ISSUE 31November 1993

Class Struggle and National Liberation

Counter-revolution in Ireland


by Erna Bennett

V – Preparations for Compromise

The English government, believing that victory was almost within its grasp, interpreted Irish peace feelers as growing signs of weakness. All that was needed, they felt, was one last assault on what they called the “Sinn Fein murder gang”. But such a plan was not a simple matter for the English government and ruling class in 1921.

Its military advisers estimated that something like 100,000 troops supported by a corresponding weight of armour would be needed to do the job, but how could these be diverted to Ireland when troops and tanks were needed to deal with striking miners in the South Wales coalfields, and when social unrest in the very heart of the empire had awakened the spectre of “red trench mortars on the roof of the Ritz”?38 Faced by their own domestic social crisis of unprecedented gravity, the London government’s plans for repressive measures in Ireland had to be tempered with discretion.

This, of course, did not prevent the extension of existing measures or the more aggressive deployment of their existing forces. At the same time, however, peace moves were covertly encouraged. London found a suitable emissary in the person of the Australian Archbishop Clune of Perth. While he was exploring the reactions of Griffith, president of Sinn Fein, and Michael Collins, the IRA’s legendary director of intelligence, to the notion of peace talks, London extended the application of the death penalty, and declared martial law in most of the province of Munster. British troops sacked Cork city. A few days later, martial law was extended to part of the province of Leinster. Behind the scenes, however, “British officials ... were encouraged to make contact with the republican leaders”.39

Griffith thought the British proposals so discretely conveyed by Archbishop Clune seemed “to require no surrender of principle on Ireland’s part”.40 Collins, however, suspected that the English prime minister “was trying with under-the-counter peace offers to tempt any Irish leader who might be weakening to break away from the others”,41 and he made it clear that he did not believe there was a particle of sincerity behind these manoeuvres.

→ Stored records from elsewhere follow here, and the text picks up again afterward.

Estimates, from a fitted model

Columns: ML-estimated ε_0; ML-estimated dielectric constant ε_∞; ML-estimated bulk modulus K [gigapascals]; ML-estimated thermal conductivity [W/m·K]; ML-estimated formation enthalpy [eV per atom]
In0.97AgSn0.03O2: 9.7 4.74 130 5.3 -1.25
Ni3O4: 9.2 6.2 170 10.2 -1.12
Sr5LaNb5O19: 44.8 4.35 120 1.14 -3.24
Cr2P3H11O13: 5.2 2.61 31 2.27 -1.57
AsCa2O6Yb: 14.5 3.35 130 3.94 -3.02
Ca2Ga8WO17: 16.3 3.36 120 2.40 -2.42
LiCeP4O11.52S0.48: 6.5 2.56 54 2.81 -2.72
Eu4Ti3O10: 53 6.3 160 2.98 -3.46
Pnma GdTiNbO6: 35.9 5.0 150 2.06 -3.34
Cs2NaPO4: 8.1 2.60 39 0.80 -2.49
HfPbO4: 20.1 4.98 180 6.3 -2.37
MnAgF3: 9.8 2.53 77 1.72 -2.23
Cm Sr4LaB3O10: 11.2 3.03 90 1.49 -3.24
Ca0.86Sr0.14MnO3: 37.9 7.1 180 2.82 -2.58
Ba2EuTaO6: 36.1 4.30 130 3.05 -3.44
ZnPtN2: 17.2 11.8 190 24.9 0.09
MgH2Ir2O4: 10.2 5.9 140 6.6 -1.22
As2O2(Se2O5)(SeO3)2: 8.5 3.51 34 4.10 -1.05
Ti0.51Sn0.49PbO3: 802 6.1 110 2.40 -2.07
Zn2O: 11.3 6.5 79 8.3 -0.97
LiCl0.8I0.2: 12.1 2.96 28 1.40 -1.95
Tb0.04Bi0.96VO4: 35.5 5.6 80 1.82 -2.00
Mn0.94Zn0.06Sc2Se4: 14.5 7.1 67 2.83 -1.60
Ba2DyNb0.8Ta0.2Cr0.018O6.04: 38.0 4.48 150 2.46 -3.42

Estimates from a network trained on simulations for materials that may not exist (not simulated directly):

ML-DFT-r2SCAN gives niobium vanadium germanide (Nb3V3Ge2) (R32) a ħω_p of 2.96 eV.

an ML model of the study of a defect (r2SCAN+rVV10, against HSE06's band edges, with one trapped carrier's self-interaction removed) predicts that Li at an interstitial site (Li_i) in SSeSi (P2_1/c) (remark: further charges may be stable) has an E_f(defect) at E_F = (E_V + E_C)/2 for the most favorable chemical potentials of 0.64 eV.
{"compound": "Ho₃Pd₇Si₄(311̄) slab", "space_group": "C2/m, monoclinic", "method": "ML-r²SCAN", "work function Φ [eV]": 4.04}
{"compound": "YNi₃/6H-SiC(0001̄) Schottky junction", "method": "ML-r2SCAN with HSE06 band edges", "remark": "this method failed a lab check", "n-type Schottky barrier [eV]": 1.15}
{"compound": "Li2Zn3GeAs4", "space_group": "C222", "method": "ML-HSE", "predicted band gap [eV]": 0.58}
{"compound": "chalcopyrite BeSiP₂", "method": "ML-r2SCAN+rVV10", "r2SCAN-BTE orientationally averaged lattice thermal conductivity at 300 K in the isotopically pure limit [W/mK]": 137}
{"compound": "BaAgB3S6", "space_group": "Cc", "method": "ML-r²SCAN", "remark": "without LO-TO splitting", "highest phonon wavenumber at q = 0 (without LO–TO splitting) [cm⁻¹]": 966}
{"compound": "GaAl₂N₃(0001) slab", "space_group": "P3m1, trigonal", "method": "ML-r²SCAN", "ionization energy [eV]": 5.75}
{"compound": "BaPd₄BiAs₂", "space_group": "P4/mmm, tetragonal", "method": "ML-r²SCAN", "plasma energy [eV]": 4.38}
{"compound": "cubic YB₁₂(111)/cubic MgS(100), fit 2", "method": "ML-r2SCAN+rVV10", "remark": "this method failed a lab check", "work of interfacial separation [J m⁻²]": 1.00}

Output of a DFT surrogate for real and hypothetical materials.

* Ba3In3P5 (R-3c): ML-r²SCAN+rVV10 energy offset of the second conduction band from the first 0.02 eV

In Collins’ view, they merely showed “a great desire on the part of the British to have the public believe that they desired peace. It is our business to prevent them from continuing this deception”.42 And yet no less a person than Eamon de Valera, the president of the Dail, believed that the morale of the Irish people was weakening, and urged a delaying policy rather than a more aggressive one, with an easing off of attacks on the enemy.43

Suggestions have been made by many historians, among them Dorothy Macardle in her authoritative study on the independence struggle, that the IRA, its “active force ... greatly reduced by captures” and critically short of ammunition,44 was weakening, and that the British were assuming the initiative. This view is not supported by the records, which show a marked rise in the number of IRA attacks and in casualties inflicted on British forces in the months leading up to the truce, after the elimination of the core of the British military intelligence network in Collins’ purge of November 1920.45

Collins’ known plans for an increase in IRA activity, subsequently frustrated by the truce, also conflict with the suggestion that the republican forces were near the point of exhaustion which is often expressed by supporters of the compromise which brought the Irish revolution to an end. Collins’ view, moreover, suggests that at least as late as July 1921 when the truce came into effect, he was not a member of the compromise party that was then emerging on the Irish side, whatever might have been his position subsequently.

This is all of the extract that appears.